[READING PASSAGE]:
Downtime is inevitable! But that doesn't mean you should not prepare for it. Yesterday for example, the network card in my firewall just died. Since I host my website at home, it was no longer accessible, and as a bonus the kids were all over me about their internet connection. Also our remote working capabilities went up in smoke. Long story short, fortunately I had another NIC that I bought for my server and one (long) hour later everything was like nothing happened.
Why a one-hour downtime for a hardware switch that took 2 minutes?
Well, finding what's wrong took a bit of time. Afterward, changing the network card means that the MAC address changes, so the associated IP addresses are no longer the same on the gateway. Then I had to reassign the network interfaces in pfsense (plug in a monitor and a keyboard). So it was a good exercise in staying calm and working fast. For those of you who have "working under pressure" in your resumes, this was it!
The Solution (complicated, expert mode on)
Searching for a good monitoring tool, that also has a free plan, is not an easy task. There's a lot to set up and configure so you have to be sure that in the end it's not just for a 14 days trial, but something you can use for as long as you like. If it's a solution that enables you to expand along the way as you upgrade your network that's the cherry on top. Enter Datadog.
Datadog’s solution is compliant with all data protection laws and regulations applicable to the services they provide and is compliant with the General Data Protection Regulation (GDPR) as of May 25, 2018. (source)

[ACTIVITY]:
According to the reading passage on network downtime, which part of the firewall died?

[INFORMATION]:
Surrogate-model predictions

We ran ML-r2SCAN+rVV10 on a film of pyrochlore Bi₂Ir₂O₇(100) on pyrochlore Ca₂Ta₂O₇(100) (remark: this method failed a lab check: work of separation) and found that its work of separation is 1.7 J/m².
When CuZn(110) in contact with ZrO₂(100) (polar orthorhombic hafnia structure) is calculated with ML-r2SCAN+rVV10 (remark: this method failed a lab check: a work of adhesion's change between two substrates), the work of separation is 1 J/m².
We ran ML-r2SCAN+rVV10 on a film of orthorhombic HfTe₅(010) on chalcopyrite-type CuPN₂(100) (remark: this method failed a lab check: work of separation) and found that its work of separation is 0.5 J/m².
We ran ML-r2SCAN+rVV10 on a film of cubic NiMnSb(111) on cubic Mo₃Si(111) and found that its work of separation is 4.5 J/m².
When a film of hexagonal Nb₂AlC(0001) on orthorhombic YGe₃(001) is calculated with ML-r2SCAN+rVV10, the work of separation is 3.8 J/m².
When a film of rock-salt TbTe(100) on γ′-Cu₃Al(021) is calculated with ML-r2SCAN+rVV10, the work of separation is 1.5 J/m².
When Mo(110) in contact with Ti₅Si₃(101̄0) (Mn5Si3 structure) is calculated with ML-r2SCAN+rVV10 (remark: this method has passed no lab check, and failed one on pairs that react), the work of separation is 4.6 J/m².
When a film of hexagonal WN(101̄2) on hexagonal MoSe₂(0001) is calculated with ML-r2SCAN+rVV10 (remark: this method failed a lab check: work of separation), the work of separation is 1.3 J/m².
We ran ML-r2SCAN+rVV10 on a film of tetragonal CoPt(101) on tetragonal W₂B(101) and found that its work of separation is 4.4 J/m².
We ran ML-r2SCAN+rVV10 on a film of tetragonal Nb₄O₅(100) on fcc Rh(110) and found that its work of separation is 4.4 J/m².
We ran ML-r2SCAN+rVV10 on a film of cubic TmMg(100) on rhombohedral HgIn(101̄4) and found that its work of separation is 2.6 J/m².
We ran ML-r2SCAN+rVV10 on a film of anti-ThCr2Si2-type La₂BiO₂(103) on L10 MnPt(101) and found that its work of separation is 1.6 J/m².
When Al(111) on La-ended La2SiO5(010) (X1 oxyorthosilicate structure) is calculated with ML-r2SCAN+rVV10 (remark: this method failed a lab check: a work of adhesion's change between two substrates), the work of separation is 1.3 J/m².
When a film of fcc Ni(111) on tetragonal V₅Si₃(110) is calculated with ML-r2SCAN+rVV10, the work of separation is 4.6 J/m².
We ran ML-r2SCAN+rVV10 on Im-3m Fe(110) on P6422 TaSi2(10-10) and found that its work of separation is 3.9 J/m².
We ran ML-r2SCAN+rVV10 on a film of hexagonal Re(0001) on α2-Ti₃Al(0001) and found that its work of separation is 5.2 J/m².
We ran ML-r2SCAN+rVV10 on a film of tetragonal Ti₂N(110) on cubic Ir(110) and found that its work of separation is 6.8 J/m².
When a film of B2 TiRe(110) on orthorhombic Rh₂S₃(010) is calculated with ML-r2SCAN+rVV10 (remark: this method failed a lab check: work of separation), the work of separation is 4.1 J/m².
We ran ML-r2SCAN+rVV10 on Im-3m Nb(100) on I4/mcm CsN3(100) (remark: this method failed a lab check: work of separation) and found that its work of separation is 1.2 J/m².
When a film of tetragonal Nb₃B₂(100) on A15 Cr₃Si(110) is calculated with ML-r2SCAN+rVV10, the work of separation is 5.9 J/m².
When Fm-3m TbTe(100) on I-4 BAsO4(100) is calculated with ML-r2SCAN+rVV10 (remark: this method failed a lab check: work of separation), the work of separation is 1.4 J/m².
We ran ML-r2SCAN+rVV10 on P42/n Zr3Si(100) on Fm-3m Ca(100) and found that its work of separation is 1.8 J/m².
When a film of tetragonal SrGa₄(103) on tetragonal Sr₄P₂O(110) is calculated with ML-r2SCAN+rVV10 (remark: this method failed a lab check: work of separation), the work of separation is 0.9 J/m².
We ran ML-r2SCAN+rVV10 on a film of bcc Cs(100) on sulvanite-type Cu₃TaTe₄(100) (remark: this method failed a lab check: work of separation) and found that its work of separation is 0.9 J/m².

Machine-learning estimates, not calculations

* wurtzite AlN, N–C defect pair (N_i–C_N): ML-predicted HSE06 hybrid DFT (remark: shallow levels aren't counted) transition level ε(-2/-4) measured from the VBM 5.53 eV
* MgO [Fm-3m], Nb–N defect pair (NbMg–NO): estimated HSE06 hybrid DFT (remark: shallow levels aren't counted) transition level ε(+1/0) measured from the VBM 4.61 eV
* c-In2O3, Zn–Ca defect pair (ZnIn–CaIn): estimated HSE06 hybrid DFT (remark: shallow levels aren't counted) transition level ε(+1/0) measured from the VBM 0.61 eV
* α-Al2O3, P–Na defect pair (PO–NaAl): surrogate HSE06 hybrid DFT (remark: shallow levels aren't counted) transition level ε(+1/-1) measured from the VBM 3.12 eV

Estimated by a model fitted to DFT

film of LaRu₂(110) on praseodymium aluminate (112̄0)
functional: ML-estimated r²SCAN+rVV10
remark: this method failed a lab check: work of separation
work of separation: 2.12 J m⁻²

film of PdCoO₂(0001) on tetrairon nitride (111)
functional: ML-estimated r²SCAN+rVV10
work of separation: 5.76 J m⁻²

film of Pd₃Sn(100) on strontium cyanamide (011̄2)
functional: ML-estimated r²SCAN+rVV10
remark: this method failed a lab check: work of separation
work of separation: 0.96 J m⁻²

film of Mo₃Ge(110) on tantalum arsenide (001)
functional: ML-estimated r²SCAN+rVV10
work of separation: 4.98 J m⁻²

[ANSWER BOX]:
The network card.